Kyle Bristow, the former chairman of the Michigan State University chapter of Young Americans For Freedom, is no stranger to erratic behavior. But the MSU junior exhibited a particularly strange emotional schism last week, rhapsodizing about bald eagles one minute, and then branding the national leaders of YAF “cowards” the next.

Bristow’s wild mood swings began last Sunday, February 24, when he announced that he was resigning his MSU-YAF post in a rambling and egomaniacal, but generally upbeat letter that concluded with Bristow graciously “passing the torch of freedom to the next generation of YAF leaders.” Then, on Thursday, February 28—the day after YAF founder William F. Buckley died—Bristow published a bitter screed on the website of the racist magazine American Renaissance. It was titled, “Why Jared Taylor Cannot Speak at MSU.”

A bit of background: Taylor, the editor of American Renaissance, was scheduled to address the “perils of multiculturalism” on the MSU campus March 19 in the latest of a YAF-sponsored series of lectures by right-wing extremists, including British National Party chairman and Holocaust denier Nick Griffin, that have drawn skinheads and other white supremacists to the MSU campus. While Bristow disclosed that Taylor’s lecture had been cancelled the same day he published his letter of resignation, he offered scant explanation until his piece appeared on the American Renaissance website.

In it, Bristow revealed that YAF national chairman Erik Johnson “threatened to revoke our YAF charter if the talk went forward.” “National YAF was adamant,” Bristow wrote. “We were not to host Mr. Taylor. If we defied National YAF and sponsored the talk anyway, we would have lost our YAF charter and would no longer have been an official student organization with the right to host events on campus.” Johnson’s “excuse,” Bristow revealed, “was that YAF does not officially recognize multi-culturalism as a threat to the United States.”
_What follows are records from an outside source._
Values from experiment

Fe0.866Ni0.134 (γ, 0.03 wt% C, for Ni, 1373 to 1723 K) by measurement -> activation energy of diffusion 67 kcal/mol
Pb (for Tl, 479 to 596 K) by measurement -> activation energy of diffusion 24 kcal/mol
Ta (polycrystal, for O, 313 to 433 K) by measurement -> activation energy of diffusion 25 kcal/mol
Au0.525Cd0.475 (Pm-3m, B2, for Au, 623 to 873 K) by measurement -> activation energy of diffusion 28 kcal/mol
SiO2 (amorphous, oxygen gas diffusion, for O, 1073 to 1323 K) by measurement -> activation energy of diffusion 27 kcal/mol
Fe (Im-3m, α, Arrhenius fit to combined anelastic and conventional data, for C, 273 to 1138 K) by measurement -> activation energy of diffusion 21 kcal/mol
Cr0.819Ni0.181 (for Cr, 1423 to 1688 K) by measurement -> activation energy of diffusion 62 kcal/mol
Yb (polycrystal, γ, for Yb, 998 to 1083 K) by measurement -> activation energy of diffusion 29 kcal/mol
Eu (polycrystal, for Eu, 771 to 1074 K) by measurement -> activation energy of diffusion 34 kcal/mol
MgO (for O, 1573 to 2023 K) by measurement -> activation energy of diffusion 62 kcal/mol
Ag0.5Au0.5 (for Ag, 973 to 1273 K) by measurement -> activation energy of diffusion 45 kcal/mol
Cu (polycrystal, for Zn, 1073 to 1313 K) by measurement -> activation energy of diffusion 45 kcal/mol
Pb0.497Tl0.503 (polycrystal, for Tl, 479 to 596 K) by measurement -> activation energy of diffusion 23 kcal/mol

While Bristow did not link his abrupt resignation with Johnson’s ultimatum, his disdain was clear, as he blamed the cancellation of Taylor’s lecture equally on liberal activists and “…cowards at the university and in ‘conservative’ organizations.”
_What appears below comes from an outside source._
K₃Ta₂AsS₁₁ is a semiconductor whose bandgap is around 2.21 eV.

The valence and conduction bands of KGaGeSe₄ are separated by around 2.32 eV.

The bandgap in Cs1.96K0.04AgBiBr6 amounts to about 1.75 eV.

KCeSiS₄ is a semiconductor with a bandgap of around 2.68 eV.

Meanwhile, MSU-YAF’s new co-chairs posted a joint statement in which they indicated their plans to shift away from Bristow’s obnoxious race baiting, presumably to rescue the group’s national charter. “While we support Kyle Bristow, we feel that he has had his time to promote conservatism and now it’s our turn to leave an imprint on the movement at MSU,” they wrote. “We will pursue our own course and focus on the issues we feel are vital to the campus and country…We feel that there has been a dearth of attention paid to the protection of civil liberties, and now more than ever we need to protect our constitutional rights from a heavy-handed government…These are issues we plan to promote during our leadership and are the items we believe to be in the most desperate need of addressing.”